One month ago we climbed onto a plane with 12 pieces of luggage in tow to begin this next chapter. In some ways it feels like our life in Chicago is part of some distant past. We have brushed off our Spanish and jumped into life here in Quito once again. Our kids have quickly learned to not ask for glasses of water from the faucet and (grandparents avert your eyes) are relishing the fact that if there is not enough space, car seats become optional. The sound of trucks rolling by, honking horns to sell tanks of gas feels comfortable and familiar and our lungs are everyday adjusting more and more to our life nearly 2 miles from sea level.

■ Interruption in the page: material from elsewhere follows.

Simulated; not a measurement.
{"formula": "Zr20Ge13", "space_group": "P2/m", "property": "electric field gradients and quadrupole couplings", "method": {"name": "r²SCAN", "program": "dft", "known_error": "In our tests on 74 crystals, 83 quadrupole couplings of various elements lay typically 10% from the measured ones, and within 25% four times in five, though small ones can be far off."}, "notes": ["The gradients are for atoms at rest. Vzz is the tensor's principal value of largest size. A coupling is the size of eQVzz/h, for the isotope's tabulated quadrupole moment Q (Stone, IAEA, INDC(NDS)-0833, 2021). A site's number counts its element's sites in the structure's order."], "caution": "Some of these results are doubtful; see the notes after them.", "structure": {"cell": {"a": 5.674, "b": 14.08, "c": 8.142, "beta": 90.02}, "sites": [["Zr", "2i", 0, 0.3339, 0], ["Zr", "2j", 0.5, 0.3355, 0], ["Zr", "2k", 0, 0.1672, 0.5], ["Zr", "2l", 0.5, 0.1686, 0.5], ["Zr", "2m", 0.2628, 0, 0.7365], ["Zr", "2n", 0.2501, 0.5, 0.2441], ["Zr", "4o", 0.2504, 0.375, 0.6256], ["Zr", "4o", 0.2602, 0.1335, 0.1325], ["Ge", "1a", 0, 0, 0], ["Ge", "2m", 0.2482, 0, 0.3887], ["Ge", "2n", 0.2484, 0.5, 0.8864], ["Ge", "4o", 0.248, 0.197, 0.8043], ["Ge", "4o", 0.2498, 0.3087, 0.3076]], "relaxed_in": "r²SCAN", "starting_structure": "a guess, made by putting other elements into another crystal's structure, and relaxing or resizing it with learned potentials"}, "values": {"sites": {"Zr1": {"Vzz_1e21_V_per_m2": 2.73, "asymmetry": 0.31, "isotope": "91Zr", "quadrupole_coupling_size_MHz": 11.6, "highest_NQR_line_MHz": 3.42}, "Zr2": {"Vzz_1e21_V_per_m2": 2.55, "asymmetry": 0.17, "isotope": "91Zr", "quadrupole_coupling_size_MHz": 10.8, "highest_NQR_line_MHz": 3.23}, "Zr3": {"Vzz_1e21_V_per_m2": 2.82, "asymmetry": 0.3, "isotope": "91Zr", "quadrupole_coupling_size_MHz": 12.0, "highest_NQR_line_MHz": 3.54}, "Zr4": {"Vzz_1e21_V_per_m2": 2.76, "asymmetry": 0.12, "isotope": "91Zr", "quadrupole_coupling_size_MHz": 11.7, "highest_NQR_line_MHz": 3.51}, "Zr5": {"Vzz_1e21_V_per_m2": 4.22, "asymmetry": 0.21, "isotope": "91Zr", "quadrupole_coupling_size_MHz": 18.0, "highest_NQR_line_MHz": 5.35}, "Zr6": {"Vzz_1e21_V_per_m2": -8.26, "asymmetry": 0.05, "isotope": "91Zr", "quadrupole_coupling_size_MHz": 35.1, "highest_NQR_line_MHz": 10.5}, "Zr7": {"Vzz_1e21_V_per_m2": -7.41, "asymmetry": 0.02, "isotope": "91Zr", "quadrupole_coupling_size_MHz": 31.6, "highest_NQR_line_MHz": 9.46}, "Zr8": {"Vzz_1e21_V_per_m2": 4.49, "asymmetry": 0.21, "isotope": "91Zr", "quadrupole_coupling_size_MHz": 19.1, "highest_NQR_line_MHz": 5.68}, "Ge1": {"Vzz_1e21_V_per_m2": -2.71, "asymmetry": 0.08, "Vzz_axis": "at 47° to its shortest bond (to Zr)", "isotope": "73Ge", "quadrupole_coupling_size_MHz": 12.8, "highest_NQR_line_MHz": 2.14}, "Ge2": {"Vzz_1e21_V_per_m2": 6.82, "asymmetry": 0.55, "Vzz_axis": "towards a neighbouring Zr", "isotope": "73Ge", "quadrupole_coupling_size_MHz": 32.3, "highest_NQR_line_MHz": 5.25}, "Ge3": {"Vzz_1e21_V_per_m2": 7.11, "asymmetry": 0.63, "Vzz_axis": "along a", "isotope": "73Ge", "quadrupole_coupling_size_MHz": 33.7, "highest_NQR_line_MHz": 5.43}, "Ge4": {"Vzz_1e21_V_per_m2": 6.18, "asymmetry": 0.95, "Vzz_axis": "towards a neighbouring Zr", "isotope": "73Ge", "quadrupole_coupling_size_MHz": 29.3, "highest_NQR_line_MHz": 4.5}, "Ge5": {"Vzz_1e21_V_per_m2": 8.04, "asymmetry": 0.31, "Vzz_axis": "along a", "isotope": "73Ge", "quadrupole_coupling_size_MHz": 38.1, "highest_NQR_line_MHz": 6.3}}}, "ground_state": {"method": "r²SCAN", "program": "dft", "energy_above_hull_meV_per_atom": 12, "magnetic_order": "none"}, "notes_on_the_results": {"notes": ["By Löwdin's projections, Ge2's p orbital along the axis of Vzz holds 1.00 electrons, and the two across it 1.09 each on average; Ge3's p orbital along the axis of Vzz holds 1.02 electrons, and the two across it 1.11 each on average; Ge5's p orbital along the axis of Vzz holds 1.01 electrons, and the two across it 1.11 each on average. These counts move charge from anions to cations, so they compare only between sites with like neighbours, and to about 0.03 electron. In our tests an imbalance of under 0.2 electron followed the gradient poorly.", "At Zr1, Zr2, Zr3, Zr4, Zr5, Zr6, Zr7 and Zr8, a coarser mesh of k-points may change the gradient by up to a quarter, or by 0.04 × 10²¹ V/m² where it is small.", "Where the asymmetry is near 1, Vzz's sign and axis say little."]}, "run_times": {"this_property": ["r²SCAN single point with electric field gradients, 2 runs (33 atoms): 41 s (105 k-points) and 65 s (162 k-points) on 16 vCPUs (AMD EPYC).", "r²SCAN single point (33 atoms, 144 k-points): 72 s on 16 vCPUs (AMD EPYC).", "Together these used 47 vCPU-minutes."]}}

This month has been filled with the tasks of settling in, as the months to come will be as well. We have registered our visas and found a home to rent not far from the kids’ school. We have purchased a car and have made what seems like a million trips to the grocery store to start to restock our pantry and kitchen. The kids have done an evaluation at the school they will attend in the fall and we have been to the weekly IPEE devotions. We have had meals with friends to reconnect after years apart and met with the rector of the seminary to discuss and dream of future ministry plans. We’ve done a lot of paperwork and ran errand after errand after errand. I am praying that our children have more memories from the summer we moved to Ecuador other than driving in the car, waiting in the car and sitting in traffic in our car.

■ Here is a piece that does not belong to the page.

0.7362, 0.4166], ["Ge", 0.1438, 0.3564, 0.382], ["Ge", 0.3935, 0.0983, 0.373], ["Ge", 0.1131, 0.8829, 0.3879], ["Ge", 0.371, 0.6257, 0.3796], ["Ge", 0.6172, 0.3781, 0.3754], ["Ge", 0.8667, 0.132, 0.3756], ["Ge", 0.6474, 0.8633, 0.374], ["Ge", 0.8897, 0.6065, 0.378], ["Ge", 0.0024, 0.2538, 0.3369], ["Ge", 0.2417, 0.9909, 0.3377], ["Ge", 0.0042, 0.7504, 0.3387], ["Ge", 0.2484, 0.4975, 0.337], ["Ge", 0.4986, 0.2474, 0.334], ["Ge", 0.7535, 0.0011, 0.3334], ["Ge", 0.5004, 0.749, 0.3367], ["Ge", 0.7517, 0.4982, 0.3358], ["Ge", 0.125, 0.125, 0.2931], ["Ge", 0.375, 0.375, 0.2931], ["Ge", 0.125, 0.625, 0.2931], ["Ge", 0.375, 0.875, 0.2931], ["Ge", 0.625, 0.125, 0.2931], ["Ge", 0.875, 0.375, 0.2931], ["Ge", 0.625, 0.625, 0.2931], ["Ge", 0.875, 0.875, 0.2931], ["Ge", 0.0, 0.0, 0.2512], ["Ge", 0.25, 0.25, 0.2512], ["Ge", 0.0, 0.5, 0.2512], ["Ge", 0.25, 0.75, 0.2512], ["Ge", 0.5, 0.0, 0.2512], ["Ge", 0.75, 0.25, 0.2512], ["Ge", 0.5, 0.5, 0.2512], ["Ge", 0.75, 0.75, 0.2512], ["Ge", 0.125, 0.375, 0.2093], ["Ge", 0.375, 0.125, 0.2093], ["Ge", 0.125, 0.875, 0.2093], ["Ge", 0.375, 0.625, 0.2093], ["Ge", 0.625, 0.375, 0.2093], ["Ge", 0.875, 0.125, 0.2093], ["Ge", 0.625, 0.875, 0.2093], ["Ge", 0.875, 0.625, 0.2093], ["Ge", 0.0, 0.25, 0.1675], ["Ge", 0.25, 0.0, 0.1675], ["Ge", 0.0, 0.75, 0.1675], ["Ge", 0.25, 0.5, 0.1675], ["Ge", 0.5, 0.25, 0.1675], ["Ge", 0.75, 0.0, 0.1675], ["Ge", 0.5, 0.75, 0.1675], ["Ge", 0.75, 0.5, 0.1675], ["Ge", 0.125, 0.125, 0.1256], ["Ge", 0.375, 0.375, 0.1256], ["Ge", 0.125, 0.625, 0.1256], ["Ge", 0.375, 0.875, 0.1256], ["Ge", 0.625, 0.125, 0.1256], ["Ge", 0.875, 0.375, 0.1256], ["Ge", 0.625, 0.625, 0.1256], ["Ge", 0.875, 0.875, 0.1256], ["Ge", 0.9992, 0.0032, 0.0815], ["Ge", 0.252, 0.251, 0.0829], ["Ge", 0.0005, 0.5023, 0.0832], ["Ge", 0.2515, 0.752, 0.0847], ["Ge", 0.5012, 0.0005, 0.0865], ["Ge", 0.7507, 0.2528, 0.0822], ["Ge", 0.5006, 0.5046, 0.0812], ["Ge", 0.7492, 0.7535, 0.0822], ["Ge", 0.1383, 0.3889, 0.0413], ["Ge", 0.3909, 0.1312, 0.0454], ["Ge", 0.1441, 0.8892, 0.0434], ["Ge", 0.3739, 0.6353, 0.0407], ["Ge", 0.6364, 0.3879, 0.0395], ["Ge", 0.8684, 0.1245, 0.0375], ["Ge", 0.619, 0.8834, 0.0425], ["Ge", 0.8853, 0.6375, 0.0411], ["Ge", 0.9952, 0.2734, 0.004], ["Ge", 0.2893, 0.9967, 0.0022], ["Ge", 0.0303, 0.7589, 0.0034], ["Ge", 0.2308, 0.5418, 0.9965], ["Ge", 0.5108, 0.2549, 0.0028], ["Ge", 0.7013, 0.0352, 0.9976], ["Ge", 0.4837, 0.7743, 0.9991], ["Ge", 0.7823, 0.4985, 0.9964], ["O", 0.463, 0.0477, 0.7809], ["O", 0.8825, 0.8069, 0.8996], ["O", 0.7137, 0.2021, 0.687], ["Al", 0.7395, 0.6243, 0.5621], ["O", 0.1087, 0.6384, 0.4385], ["Al", 0.4112, 0.9547, 0.5927], ["O", 0.0518, 0.748, 0.768], ["O", 0.3776, 0.3622, 0.4308], ["O", 0.3689, 0.8854, 0.8388], ["Al", 0.6542, 0.5592, 0.7526], ["Al", 0.0091, 0.9171, 0.6322], ["O", 0.5569, 0.5483, 0.7936], ["O", 0.4181, 0.319, 0.9697], ["Al", 0.1018, 0.4265, 0.5125], ["O", 0.1658, 0.2905, 0.5038], ["Al", 0.2402, 0.7184, 0.6109], ["O", 0.1637, 0.9164, 0.7152], ["O", 0.6769, 0.481, 0.5598], ["O", 0.6108, 0.1242, 0.4344], ["Ca", 0.4371, 0.216, 0.6159], ["O", 0.3232, 0.1639, 0.4671], ["O", 0.619, 0.1587, 0.9808], ["O", 0.7589, 0.2939, 0.461], ["Ca", 0.063, 0.1949, 0.5596], ["O", 0.3359, 0.037, 0.6278], ["O", 0.2084, 0.6514, 0.7139], ["O", 0.2175, 0.699, 0.5604], ["O", 0.9501, 0.851, 0.9705], ["Ca", 0.9564, 0.6779, 0.4897], ["Al", 0.1317, 0.126, 0.932], ["Al", 0.7396, 0.8145, 0.7783], ["O", 0.4026, 0.3142, 0.6776], ["O", 0.5913, 0.4152, 0.9283], ["Ca", 0.4776, 0.0516, 0.5088], ["O", 0.6645, 0.1658, 0.8858], ["Al", 0.5945, 0.4014, 0.8058], ["Al", 0.0018, 0.7474, 0.8172], ["O", 0.6618, 0.6424, 0.4381], ["O", 0.1495, 0.1949, 0.8868], ["O", 0.307, 0.8134, 0.7727], ["O",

This work of settling in feels unending at times. I thought a lot about this time of settling in when we were in our season of being uprooted in Chicago. The uprooting had a character all its own, but I knew we would be faced with yet another season of unique feelings and challenges once our feet were on Ecuadorian soil once again. I wish I could wake up tomorrow and all of our bags would be unpacked and we would have the furniture that we needed in order to do the unpacking. I wish we already knew all our neighbors and our daily rhythms demanded fewer errands to be run.
However overwhelming it can feel at times, I also believe that this season of settling in is important. We are learning to establish roots, deep roots. We are doing the sacred work of taking a house and transforming it into a home. We are remembering what it is to walk in step with our Ecuadorian neighbors and take on a cadence that is different from the place we called home for the past few years. We are doing our best to remember well all that has been accomplished in this past month when we still feel unsettled. And also to remember that often the most important is not a task to be accomplished, but who we are to others and who we are becoming in the midst of those tasks.